STORY BY NATALIE LARIMER
Recently, there has been a lot of debate on whether or not the media should publish graphic or unsettling images and stories in response to the photo of a young Syrian boy who drowned as a result of the migrant crisis and was laying face down — clearly dead – on the beach.
These images upset many people, leading to a call for higher ethical standards of publications and news stations.
I think that’s crap. We need to be exposed to images like that. If we sugarcoat our newspapers and scribble out any real issues in our world, then what’s the point of having the news at all? I understand that it could trigger people with PTSD or something, but if we run it with a warning and don’t paste it front and center on the page of the newspaper, then I don’t see a problem.
In my journalism lecture a couple days ago, our professor asked us if we knew anything about the migrant crisis in Europe. Nobody had even heard of it. I asked my British friends and they gave me a huge explanation about how it’s affecting the economy and taking so many lives. The fact that I’m just now hearing about it is an indication of how our news is being censored.
When there are issues such as the migrant crisis in Europe, we need to be aware of them. We can’t just live in our little bubble of happiness when people are dying because they’re trying to flee their war-stricken country.

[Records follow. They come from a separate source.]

First-principles data

Formula  Space group  System  Theory  Remark  Result  measured
U3RuRh2Sn3  P-6  +0.5% biaxial strain in the (0001) plane  optB88-vdW  -  theoretical band gap 0.00 eV  -
In₇P₂As₃Sb₂  R3m, rhombohedral  ε = +1.5% along [0001], all other strain components zero  PET-OMat-S (machine-learned potential)  -  energy difference ΔE with respect to the unstrained lattice 1.812 meV per atom; σ (uniaxial, tension positive) 1.273 GPa  -
HfZr₂Pd₄As₄  Pm, monoclinic  +2.25% uniaxial strain parallel to [001]  DFT-PBEsol  -  V/N 17.8 A^3/atom  -
Gd2S3-type Y₂O₃  -  at a pressure of 10 GPa  DFT-HSE06  -  theoretical band gap 4.21 eV  Y2O3 (Ia-3) at ambient pressure: band gap 5.7 eV
L12 TiAl₃  -  -  SCAN  -  E_form -0.40 eV/atom  TiAl3 (I4/mmm): formation enthalpy -35 kcal/mol (298 K)
MnFe4Co15  P4/mmm  -  DFT-r2SCAN  -  total magnetic moment per atom 2.06 Bohr magnetons per atom  -
Li₂ThBi₂  P-3m1, trigonal  at a pressure of 2 GPa  TM  -  hole eff. mass (directional harmonic avg.) 0.266 m_0  -
ordered Mg₀.₄Cd₀.₂Zn₀.₄Se  I-4m2, tetragonal  +2.4% uniaxial strain parallel to [100]  DFT-r2SCAN  -  theoretical smallest direct gap 2.054 eV  -
Y₂Ni₃MnGe₄  P-4m2, tetragonal  (001) plane strained biaxially by -2.4%  DFT-PBEsol  -  total magnetic moment per atom 0.21 Bohr magnetons per atom  -
Au₅AgSb  P4/mmm, tetragonal  (100) plane strained biaxially by -3%  DFT-PBEsol  -  V/N 18.8 A^3/atom  -
ordered In₀.₅Ga₀.₅As  P3m1, trigonal  -  MACE-MPA-0 (machine-learned potential)  -  E_form -0.27 eV/atom  -
Hf2ZrTaW4Si4  Amm2  -  DFT-r2SCAN  -  a-axis lattice constant 8.843 Å; b lattice parameter 5.084 Å; lattice constant c 8.482 Å; crystallographic density D_x 12.86 g/cm3; mean NN distance 2.589 Å  -
PdCu₄Ag₂In₂  C2/m, monoclinic  -  DFT-HSE06  doubtful: it relaxed to a cell whose proportions differ from the given one's by over 8%  E_form -0.13 eV/atom  -
Pd5Ag  P4/mmm  -  DFT-PBEsol  -  DOS near E_F (about ±0.2 eV) 1.707 states/eV per atom  -
Zr₂GaB  R-3m, rhombohedral  (11-20) plane strained biaxially by +1%  DFT-r2SCAN  -  V/N 18.0 A^3/atom  -
GeH3Cl  Cmc21  at 2 GPa  rVV10  -  V/N 13.7 A^3/atom  -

Remember everything that happened in Ferguson? What if we had erased any evidence of Michael Brown’s photo on every news source? Can you imagine how angry people would be? I’m mad just thinking about it.
I hate to break it to you guys, but our world is not a wonderful place filled with perfectly frosted cookies and luscious green meadows. Photos similar to the one of the Syrian boy exist because there are real problems with our world. We should know about them. Ignorance is no way to live. If it disturbs you, then you should do something about it instead of complaining about the picture.